Today, the non-financial SOEs that remain in the public portfolio includes the electricity company (EDH), the national airport authority, a sugar factory, the port authority, the social security office, the postal office, and the vehicle insurance company. The majority of SOEs are financially sound, with the exception of EDH. EDH receives substantial annual subsidies from the government of Haiti to stay in business.
In response to the economic difficulties of the late 1990s and mismanagement of the SOEs, the government liberalized the market to allow foreign firms to invest in the management and/or ownership of Haitian state-owned enterprises. To accompany the initiative, the government established the Commission for the Modernization of Public Enterprises in 1996 to facilitate the privatization process, while creating strategies to privatize all SOEs.

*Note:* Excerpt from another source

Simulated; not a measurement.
{"material": "Hf₂Pd on GaN(10-10)", "family": "contacts to nitride semiconductors", "design": {"semiconductor": "GaN", "face": "(10-10)", "contact": "Hf2Pd"}, "name": "Hf₂Pd on GaN(10-10)", "semiconductor": "GaN", "semiconductor_face": "(10-10)", "contact": "Hf2Pd", "contact_structure": "relaxed from COD 1522586", "contact_space_group": "I4/mmm", "spin": "none, so any magnetic order is left out", "terminating_element": null, "segregated_element": null, "method": "Periodic cells of alternating semiconductor and contact, each with two interfaces and its own orientation of the contact, which takes the strain. The learned potential PET-MAD chose each cell's endings and arrangement. Our DFT code then relaxed all but the semiconductor's middle in r²SCAN (PAW, 480 eV). A barrier joins r²SCAN's Fermi level to the bulk's HSE06 band edges through the electrostatic potential in that middle, with spin–orbit coupling in the valence edge. It and the interface energy are means of the cell's two interfaces. The interface energy is against the bulk semiconductor and the strained contact, whose strain energy is the learned potential's, at the chemical potentials given, which are in the middle of any range that is left free, and against the pure element for any added atoms. That with no reservoir has each cell at the potentials that favour it least, of those that the two crystals allow. A relaxation has settled once its forces are under 0.12 eV/Å and the next step promises under 0.03 eV, or once they are under 0.35 eV/Å and two steps have gained under 0.03 eV.", "check_against_measurements": {"summary": "This method failed its comparison with measurements on such contacts. Against published electron barriers of 13 contacts on GaN and AlN, it was 1.16 eV off (root mean square), though studies of n-type and p-type layers differ by more than that 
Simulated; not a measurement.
{"material": "amorphous SiO₂/largely crystalline HfO₂ with an oxide layer of 75% Ba and 25% La", "family": "dipole layers between amorphous silica and largely crystalline hafnia", "design": {"dopant": "Ba", "codopant": "La", "share": 25}, "added_cations_1e14_per_cm2": {"Ba": 5.44, "La": 1.81}, "method": "Learned potentials made this structure. NEP89 quenched the two films, and PET-MAD relaxed them, and then, with every mass set to 25 u, melted the middle of the stack at 5000 K, held it at 3200 K for 4.5 ps, cooled it to 1400 K in 9 ps and then to 100 K, and relaxed it. r²SCAN at 500 eV (PAW, Γ point, dipole correction) then relaxed it for up to 12 steps, towards 0.12 eV/Å. Atoms tagged 0 stayed where the potentials put them, and those tagged 2 moved as one body. The undoped stacks' and crystalline oxides' values were calculated beforehand in the DFT code, with the same PAW files. A threshold shift is the vacuum step of a blank, which is the same stack with a layer of HfO₂, less this stack's.", "check_against_measurements": "This method missed its check: for six elements, differences between mean shifts were 0.32 V off, where 0.25 was allowed and predicting no change gives 0.44. That supports a large change's direction, and not its size. The other quantities are unchecked. No measured shift was compared for Ba.", "limits": "There is no silicon channel, gate metal or fixed charge, and the layer was put at the interface by hand. The potentials have no explicit long-range electrostatics. PET-MAD's energies favour large dipoles more than r²SCAN's do, so it probably exaggerates differences between layers. The slab's free faces can set its gap. The melt's height is fixed by an assumed volume for each oxide, which the added thickness mostly repeats.", "note": "This is one small glass. Its step scatters from glass to glass by 0.6 to 1.2 V, depending on the layer, so only the mean of many is a prediction. A state's shares are as the DFT code divides it among the atoms, and another division would give other shares.", "zero_of_the_shifts": "The blank only adds HfO₂ to HfO₂, which should shift nothing, yet its vacuum step lies 0.26 ± 0.05 V from that of the stack with no layer, for an unknown cause. So the zero of these shifts is unsure by about that much, and those from the blank were mostly more negative than the measured ones.", "threshold_shift_of_all_cells_V": {"mean": -1.266, "standard_error": 0.076, "cells": 128, "mean_from_the_stack_with_no_layer": -1.001}, "r2SCAN": {"vacuum_step_hafnia_less_silica_eV": -0.688, "slab_gap_eV": 3.99, "highest_filled_state_shares": {"O": 0.9, "Si": 0.01, "Hf": 0.02, "La": 0.0, "Ba": 0.06}, "lowest_empty_state_shares": {"O": 0.55, "Si": 0.04, "Hf": 0.08, "La": 0.13, "Ba": 0.21}, "threshold_shift_V": -0.281, "largest_force_left_eV_per_angstrom": 0.264, "dopants": {"Ba": {"effective_coordination_number": 5.16, "oxygen_bond_angstrom": 2.652, "share_of_its_oxygens_on_Si": 0.52, "share_of_its_oxygens_on_Hf": 0.52}, "La": {"effective_coordination_number": 5.15, "oxygen_bond_angstrom": 2.375, "share_of_its_oxygens_on_Si": 0.45, "share_of_its_oxygens_on_Hf": 0.64}}, "Si_O_Si_bridges": 43, "oxygens_on_one_Si": 11, "O_O_bonds": 0}, "structure_from_the_learned_potentials": {"cell_angstrom": [10.5, 10.5, 30.0], "elements": "O O O Si O O Si O O Si Si Si O O Si Si O Si O Si O Si Si Si O O Si O Si O O O Si Si O O Si O O Si O O Si O O O O O O O O O O Si O Si Si O O Si O O O O O O O O Si O O O O Hf Hf O O O O O O O O Hf Hf O O Hf O O O Hf O O O O Hf Hf O O O O Hf O Hf O O O Hf O Hf Hf O O O O O Hf Hf Hf O O O Hf Hf O O Hf O Hf O O O Hf O Hf O O O O Hf O Hf O O O O O La O O Ba Ba Ba Ba O O La O Ba Ba", "tags": "01101111001111000100001000001101110101111011110100001100111001111000101021211221222121121211111111222211122221221211122112212211122222112112221111111111111111111", "positions_angstrom": [[9.99, 1.163, 5.561], [6.116, 1.491, 10.647], [2.258, 10.243, 13.775], [6.334, 0.602, 7.351], [10.387, 8.402, 9.498], [7.758, 5.183, 12.942], [9.271, 3.935, 13.562], [0.966, 7.853, 13.635], [8.33, 4.993, 8.053], [7.31, 4.896, 9.317], [10.269, 1.614, 9.396], [4.101, 8.535, 9.955], [4.199, 7.192, 10.85], [0.23, 2.76, 10.486], [10.016, 8.405, 7.941], [2.273, 7.023, 7.171], [2.165, 5.665, 6.273], [0.953, 9.369, 10.226], [5.89, 4.426, 8.637], [10.462, 2.546, 6.35], [2.137, 4.033, 8.342], [7.879, 7.685, 6.127], [2.806, 4.726, 12.677], [8.198, 4.75, 6.436], [9.816, 9.944, 7.44], [5.176, 10.099, 6.799], [4.969, 8.501, 7.021], [7.59, 0.715, 6.332], [4.776, 0.706, 11.325], [7.197, 6.133, 10.423], [8.616, 7.689, 7.565], [3.183, 3.186, 12.873], [9.913, 4.19, 10.64], [10.106, 8.504, 12.921], [2.608, 6.528, 8.696], [8.328, 3.948, 10.244], [9.007, 10.452, 6.115], [7.238, 2.689, 16.587], [2.434, 4.986, 11.042], [7.415, 0.528, 10.198], [3.774, 8.046, 13.347], [3.49, 7.952, 6.576], [7.649, 6.477, 12.019], [0.41, 9.388, 11.756], [8.756, 1.352, 9.778], [2.501, 8.966, 9.923], [8.546, 9.016, 5.364], [10.035, 4.538, 12.198], [6.987, 0.029, 8.716], [0.841, 7.789, 7.22], [8.214, 6.169, 5.594], [1.482, 3.083, 5.989], [6.239, 7.263, 12.56], [2.366, 8.656, 14.053], [6.249, 7.796, 6.283], [5.566, 3.624, 7.238], [1.908, 5.205, 9.496], [7.732, 9.998, 11.339], [0.797, 0.415, 9.755], [2.477, 4.132, 6.757], [10.492, 2.224, 7.932], [5.058, 0.806, 12.918], [4.894, 9.651, 10.809], [4.282, 5.518, 12.823], [1.931, 5.171, 13.951], [5.664, 2.043, 7.551], [4.088, 3.887, 6.61], [4.992, 8.235, 8.609], [4.612, 7.038, 12.384], [6.736, 4.058, 6.19], [0.264, 5.255, 9.723], [9.41, 3.754, 6.006], [3.605, 0.423, 22.622], [1.023, 4.182, 15.573], [2.192, 5.68, 23.107], [8.101, 4.103, 18.87], [10.431, 5.341, 20.494], [8.813, 2.181, 24.587], [8.815, 9.177, 24.588], [2.732, 5.733, 20.853], [1.077, 0.43, 22.822], [6.328, 3.931, 22.822], [0.755, 9.181, 24.634], [9.2, 3.808, 20.566], [10.109, 0.429, 24.214], [10.132, 9.315, 20.352], [1.36, 5.665, 16.926], [2.193, 9.179, 23.108], [9.39, 9.388, 14.053], [8.814, 5.681, 24.589], [2.111, 3.844, 19.009], [9.226, 7.536, 20.419], [7.749, 2.207, 20.977], [0.334, 0.475, 17.184], [7.768, 5.652, 20.95], [2.061, 2.694, 16.359], [3.614, 7.684, 20.469], [6.706, 5.752, 19.196], [8.856, 7.424, 22.63], [3.563, 9.177, 24.58], [8.857, 0.425, 22.631], [0.754, 2.18, 24.635], [1.021, 2.055, 18.117], [4.691, 1.997, 20.284], [6.394, 9.065, 19.053], [6.329, 0.432, 22.822], [3.604, 3.927, 22.624], [1.076, 3.93, 22.819], [4.856, 7.43, 24.209], [10.111, 2.082, 19.803], [7.445, 9.181, 23.115], [2.191, 2.181, 23.107], [7.642, 9.17, 21.008], [6.002, 2.18, 24.636], [5.203, 4.41, 19.443], [10.359, 7.121, 18.805], [10.13, 3.379, 17.097], [4.856, 0.429, 24.208], [10.109, 3.929, 24.213], [8.281, 4.272, 16.746], [2.641, 0.874, 18.618], [1.078, 7.429, 22.821], [6.33, 7.431, 22.824], [3.516, 3.736, 20.45], [4.856, 3.929, 24.208], [6.003, 5.679, 24.636], [2.654, 7.336, 18.77], [8.935, 0.34, 20.499], [2.386, 9.192, 21.014], [7.443, 2.181, 23.114], [3.562, 2.178, 24.578], [3.563, 5.681, 24.579], [0.756, 5.678, 24.634], [10.109, 7.429, 24.213], [2.285, 2.175, 21.072], [1.353, 5.797, 18.984], [3.606, 7.425, 22.623], [7.646, 0.234, 18.916], [0.171, 2.94, 14.042], [8.854, 3.928, 22.631], [7.444, 5.68, 23.116], [6.003, 9.182, 24.635], [3.316, 0.486, 20.445], [7.81, 7.559, 18.963], [3.369, 1.281, 10.874], [2.611, 8.487, 15.642], [8.195, 2.731, 13.569], [6.846, 5.633, 17.164], [6.46, 2.265, 18.913], [5.555, 9.287, 17.293], [5.306, 7.185, 19.435], [3.497, 0.446, 16.182], [9.184, 1.168, 15.446], [5.951, 3.314, 12.676], [0.221, 8.363, 16.734], [4.776, 9.554, 20.162], [9.364, 4.816, 15.009], [1.716, 1.537, 12.382], [8.952, 7.476, 12.262], [6.807, 9.618, 13.501], [4.275, 6.924, 16.777]]}, "structure_after_r2SCAN": {"cell_angstrom": [10.5, 10.5, 30.0], "elements": "O O O Si O O Si O O Si Si Si O O Si Si O Si O Si O Si Si Si O O Si O Si O O O Si Si O O Si O O Si O O Si O O O O O O O O O O Si O Si Si O O Si O O O O O O O O Si O O O O Hf Hf O O O O O O O O Hf Hf O O Hf O O O Hf O O O O Hf Hf O O O O Hf O Hf O O O Hf O Hf Hf O O O O O Hf Hf Hf O O O Hf Hf O O Hf O Hf O O O Hf O Hf O O O O Hf O Hf O O O O O La O O Ba Ba Ba Ba O O La O Ba Ba", "tags": "01101111001111000100001000001101110101111011110100001100111001111000101021211221222121121211111111222211122221221211122112212211122222112112221111111111111111111", "positions_angstrom": [[9.99, 1.163, 5.561], [6.188, 1.435, 10.696], [2.369, 10.232, 13.48], [6.334, 0.602, 7.351], [10.404, 8.425, 9.489], [7.844, 5.199, 12.832], [9.355, 4.071, 13.264], [1.084, 7.853, 13.396], [8.33, 4.993, 8.053], [7.31, 4.896, 9.317], [10.288, 1.595, 9.382], [4.117, 8.533, 9.96], [4.232, 7.152, 10.784], [0.228, 2.793, 10.42], [10.016, 8.405, 7.941], [2.273, 7.023, 7.171], [2.165, 5.665, 6.273], [0.975, 9.401, 10.202], [5.89, 4.426, 8.637], [10.462, 2.546, 6.35], [2.137, 4.033, 8.342], [7.879, 7.685, 6.127], [2.941, 4.724, 12.551], [8.198, 4.75, 6.436], [9.816, 9.944, 7.44], [5.176, 10.099, 6.799], [4.969, 8.501, 7.021], [7.59, 0.715, 6.332], [4.868, 0.649, 11.393], [7.26, 6.165, 10.36], [8.616, 7.689, 7.565], [3.261, 3.188, 12.824], [9.928, 4.235, 10.485], [10.169, 8.516, 12.846], [2.608, 6.528, 8.696], [8.333, 3.918, 10.189], [9.007, 10.452, 6.115], [7.305, 2.866, 16.039], [2.467, 4.952, 10.96], [7.449, 0.444, 10.229], [3.874, 7.963, 13.301], [3.49, 7.952, 6.576], [7.729, 6.513, 11.937], [0.361, 9.505, 11.694], [8.815, 1.243, 9.818], [2.518, 8.957, 9.932], [8.546, 9.016, 5.364], [10.115, 4.766, 11.969], [6.987, 0.029, 8.716], [0.841, 7.789, 7.22], [8.214, 6.169, 5.594], [1.482, 3.083, 5.989], [6.32, 7.257, 12.492], [2.435, 8.668, 13.87], [6.249, 7.796, 6.283], [5.566, 3.624, 7.238], [1.915, 5.215, 9.452], [7.72, 9.91, 11.372], [0.886, 0.443, 9.686], [2.477, 4.132, 6.757], [10.492, 2.224, 7.932], [5.167, 0.734, 12.99], [4.914, 9.598, 10.862], [4.448, 5.454, 12.665], [2.124, 5.328, 13.78], [5.664, 2.043, 7.551], [4.088, 3.887, 6.61], [4.992, 8.235, 8.609], [4.713, 7.004, 12.294], [6.736, 4.058, 6.19], [0.27, 5.284, 9.554], [9.41, 3.754, 6.006], [3.765, 0.525, 22.114], [1.115, 4.265, 15.257], [2.353, 5.781, 22.599], [8.167, 4.218, 18.365], [10.886, 4.809, 19.951], [8.974, 2.283, 24.079], [8.975, 9.279, 24.08], [2.921, 5.831, 20.342], [1.238, 0.532, 22.314], [6.489, 4.033, 22.314], [0.916, 9.282, 24.126], [9.265, 3.865, 20.058], [10.269, 0.531, 23.706], [10.21, 9.464, 19.624], [1.622, 5.741, 16.555], [2.354, 9.281, 22.599], [9.482, 9.339, 14.028], [8.974, 5.783, 24.081], [2.489, 3.903, 18.431], [9.179, 7.767, 19.972], [7.828, 2.274, 20.472], [0.218, 0.736, 16.88], [8.002, 5.832, 20.405], [2.151, 2.727, 15.946], [3.762, 7.796, 19.934], [6.84, 5.907, 18.65], [9.017, 7.526, 22.122], [3.724, 9.279, 24.072], [9.017, 0.527, 22.123], [0.915, 2.282, 24.127], [1.143, 2.181, 17.738], [4.786, 2.057, 19.655], [6.479, 9.203, 18.384], [6.49, 0.534, 22.314], [3.764, 4.029, 22.116], [1.236, 4.031, 22.311], [5.017, 7.531, 23.701], [10.184, 2.116, 19.356], [7.605, 9.282, 22.607], [2.352, 2.282, 22.598], [7.752, 9.282, 20.5], [6.163, 2.282, 24.127], [5.408, 4.539, 19.034], [10.398, 6.927, 18.647], [10.267, 3.58, 16.787], [5.016, 0.53, 23.699], [10.269, 4.031, 23.705], [8.391, 4.414, 16.307], [2.641, 0.797, 18.111], [1.239, 7.531, 22.313], [6.49, 7.533, 22.316], [3.723, 3.817, 19.966], [5.017, 4.031, 23.7], [6.164, 5.781, 24.128], [2.685, 7.478, 18.33], [9.02, 0.494, 19.964], [2.519, 9.28, 20.513], [7.604, 2.283, 22.606], [3.722, 2.28, 24.069], [3.724, 5.783, 24.071], [0.917, 5.78, 24.126], [10.269, 7.531, 23.705], [2.43, 2.269, 20.548], [1.531, 5.764, 18.593], [3.766, 7.527, 22.114], [7.73, 0.36, 18.395], [0.295, 3.072, 13.705], [9.014, 4.03, 22.123], [7.604, 5.782, 22.608], [6.164, 9.284, 24.127], [3.411, 0.563, 19.916], [7.91, 7.735, 18.381], [3.504, 1.28, 10.89], [2.687, 8.635, 15.458], [8.394, 2.781, 13.189], [6.92, 5.749, 16.643], [6.559, 2.386, 18.353], [5.839, 9.551, 16.588], [5.389, 7.309, 18.773], [3.74, 0.612, 15.637], [9.255, 1.227, 15.033], [6.052, 3.259, 12.701], [0.628, 8.792, 17.06], [4.87, 9.656, 19.53], [9.536, 4.956, 14.681], [1.735, 1.591, 12.222], [9.024, 7.492, 12.186], [6.869, 9.459, 13.681], [4.119, 6.701, 16.234]]}, "run_times": ["melt and quench of 2 cells with the learned potential PET-MAD, 64 runs (161 atoms): 2,527 to 5,559 s each on 4 vCPUs (AMD EPYC, Intel Xeon).", "r²SCAN relaxation, 128 runs (161 atoms): 138 to 1,475 s each on 16 vCPUs (AMD EPYC, Intel Xeon).", "HSE06 single point, 4 runs (161 atoms): 414 to 770 s each on 16 vCPUs (AMD EPYC, Intel Xeon)."]}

In 1998, two U.S. companies, Seaboard and Continental Grain, purchased shares of the state-owned flourmill. Each partner currently owns a third of the company, known today as Les Moulins d’Haiti. In 1999, a consortium of Colombian, Swiss, and Haitian investors purchased a majority stake in the national cement factory. In 2010, a Vietnamese corporation, Viettel, officially acquired 60 percent of the state telecommunications company Teleco (now operating as Natcom), with the government of Haiti retaining 40 percent ownership. Competition is not distorted in favor of state-owned enterprises to the detriment of private companies.
The government has allowed limited private sector investment in selected seaports. The government provided fiscal incentives to the GB Group to build Haiti’s first Panamax container port. This project received its first ship in late 2015.
The government of Haiti has allowed private sector investment in electricity generation to compensate for EDH’s inability to supply sufficient power. Three private power producers generate electricity for EDH. The most recent entry, E-Power, opened a 32 megawatt, USD 56 million, IFC-financed heavy fuel-oil powered generation plant in Port-au-Prince in 2011. The National Regulatory Authority of the Energy Sector in Haiti (ANARSE), a state body created by decree in February 2016, concluded prequalification rounds for regional and mini electricity grids and power production, in October 2018 and March 2019 respectively. ANARSE is expected to start issuing tenders in 2019 for concessions for public private partnership for these regional and mini grids.